Simulation software, SPEOS was used to design the high-beam LHM. Figure 3 shows the ray tracing diagram and distribution pattern of the high-beam LHM. In this study, the eye safety is an important issue since high power lasers are used. A sensor, as indicated by a blue rectangle below the white light source, as shown in Fig. 2, will be installed to monitor the proper function of the glass phosphor layer. If there is functional failure caused by an unavoidable accident, the sensor will sense these problems and send a signal to turn off the blue lasers, preventing the risk of laser leakage. The high-beam patterns of the LHMs were measured and simulated, as shown in Table 1. The high-beam patterns of the LHM were measured to be 180,000 luminous intensity (cd) at 0°(center), 84,000 cd at ± 2.5°, and 29,600 cd at ± 5°, which were well satisfied the ECE R112 class B regulation. The difference between the measurement and simulation of the patterns could be caused by fabrication and assembly error. The operating range of high-beam headlight was measured more than 300-m.
Table 1. Measurement, simulation, and the specification of ECE R112 class B for high beam LHM.
3.2. Design and measurement of low-beam LED headlight module (LEDHM)
Figure 4(a) shows a schematic diagram of low-beam LED headlight module (LEDHM). This LEDHM consisted of five blue LEDs, an elliptical-reflector, a mask, an aspherical lens, and glass phosphor-converter layers on copper substrate, as shown in Fig. 4(b). OSRAM blue LEDs with wavelength of 445-nm were used in this work. The LEDHM exhibited a luminous flux of 3100 lm, a correlated temperature of 6,000 K, and an efficiency of 310 lm/W. Figure 5 shows the simulation of ray tracing results and the 2D intensity distribution pattern of LED low-beam module, which was based on the design of each test point and asymmetric cut-off line with a mask. In the low-beam headlight of the vehicle with the driver on the left-hand side, an asymmetric cut-off line was necessary to illuminate distance and significantly prevent the amounts of light from being cast into the eyes of drivers of the oncoming vehicles, as indicated in Fig. 5(b). Cut-off line was established on as a natural part separating bright and dark area in the conventional low beam. It was also the essential function in the visual aiming of the headlights. The cut-off line definition was a horizontal straight line on the side opposite to the direction of traffic in which the headlight was intended. The shape of cut-off line was horizontal on the left side and slanted at 15° to the right or angled at 45° degree to the horizontal, as shown in Fig. 5(b).

Exercise:
Do these three statements agree with the page excerpt on headlight modules? For each, answer yes or no and quote the deciding words of the excerpt exactly.
1. The software SPEOS was used in designing the high-beam LHM.
2. The low-beam LEDHM contained three blue LEDs.
3. The high-beam patterns of the LHM were measured to be 84,000 cd at ± 5°.

Provided information:

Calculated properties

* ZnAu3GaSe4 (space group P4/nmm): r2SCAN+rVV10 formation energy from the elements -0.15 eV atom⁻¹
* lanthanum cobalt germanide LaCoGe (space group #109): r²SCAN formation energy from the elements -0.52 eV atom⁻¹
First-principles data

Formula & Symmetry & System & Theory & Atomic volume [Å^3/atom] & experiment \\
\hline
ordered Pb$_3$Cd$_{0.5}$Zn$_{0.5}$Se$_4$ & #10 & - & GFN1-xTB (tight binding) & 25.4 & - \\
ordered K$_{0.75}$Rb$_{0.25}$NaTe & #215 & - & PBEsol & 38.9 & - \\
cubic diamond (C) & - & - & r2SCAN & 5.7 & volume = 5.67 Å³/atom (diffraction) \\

Solution for this task:
1. Yes: "Simulation software, SPEOS was used to design the high-beam LHM."
2. No: "This LEDHM consisted of five blue LEDs"
3. No: "84,000 cd at ± 2.5°, and 29,600 cd at ± 5°"